Donald Trump has claimed that he has won the 2020 presidential election even though all the major networks and news organizations, including Fox News, projected Joe Biden to be the winner with 51 percent of the popular vote and 306 electoral votes. Trump filed numerous legal challenges and has attempted to pressure Republican state legislators to ignore the apparent popular vote results in battleground states and instead designate a slate of electors pledged to him. This strategy has been labeled Trump’s “Hail Mary” (so-named after a type of long pass in football played at a desperate time in the game).

Four years ago, at this point in the electoral cycle, the same major news organizations projected Trump to win the election by the same number of electoral votes, 306.  Because Trump’s campaign was so excessively demagogic and because his actions and behavior portended a president who would abuse his power, Jeremi Suri, Sanford Levinson and I wrote an Op Ed for the New York Daily News that proposed a “Hail Mary” campaign to persuade Republican electors to vote for someone other than Trump when the Electoral College met to decide the contest.  At the time, we also published a revised version here.

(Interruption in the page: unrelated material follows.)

crystal & space group & case & method & mean nearest-neighbour distance [Å] & shortest center-to-vertex distance in the Ti coordination polyhedron [Å] & d$_{max}$ from Ti to its first coordination shell [Å] \\
\hline
monoclinic TiZr$_2$GeO$_8$ & Cm & +3% biaxial (100) strain at constant perpendicular cell length & r²SCAN & 1.912 & 1.816 & 2.535 \\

Now, Suri, Levinson and I believe that Trump’s unprecedented behavior during the time between the election and Biden’s inauguration presents a threat to the constitutional order.  We think that his attempts to thwart the process in 2020 are anti-constitutional and autocratic.  Are we hypocrites? Was our controversial argument in 2016 for conscientious electors to deny victory to the apparent winner a precedent for Trump’s argument today? Was our “Hail Mary” a precedent for Trump’s “Hail Mary?” I think not.

“Hail Marys” of 2016 and 2020, and the Electoral College

Our argument was that Trump was unfit for office even though he had won the popular vote in sufficient states to meet the threshold for a majority of Electoral College votes. We did not claim that the counting of ballots was corrupt or flawed. We did not claim that he had lost the popular votes in the states that determined the outcome. We did not claim that Hillary Clinton deserved to win because she won the national popular vote by a substantial margin.

Rather, we claimed that the Electoral College was designed to prevent exactly the kind of outcome that Trump represented—a demagogue who would subvert the constitutional order. Although the Electoral College had long ceased to function as deliberative bodies meeting state by state, and instead had become a mere counting mechanism, the Constitution had never actually been amended. The Electoral College thus remained a viable resource to contend with the problem for which it was originally designed.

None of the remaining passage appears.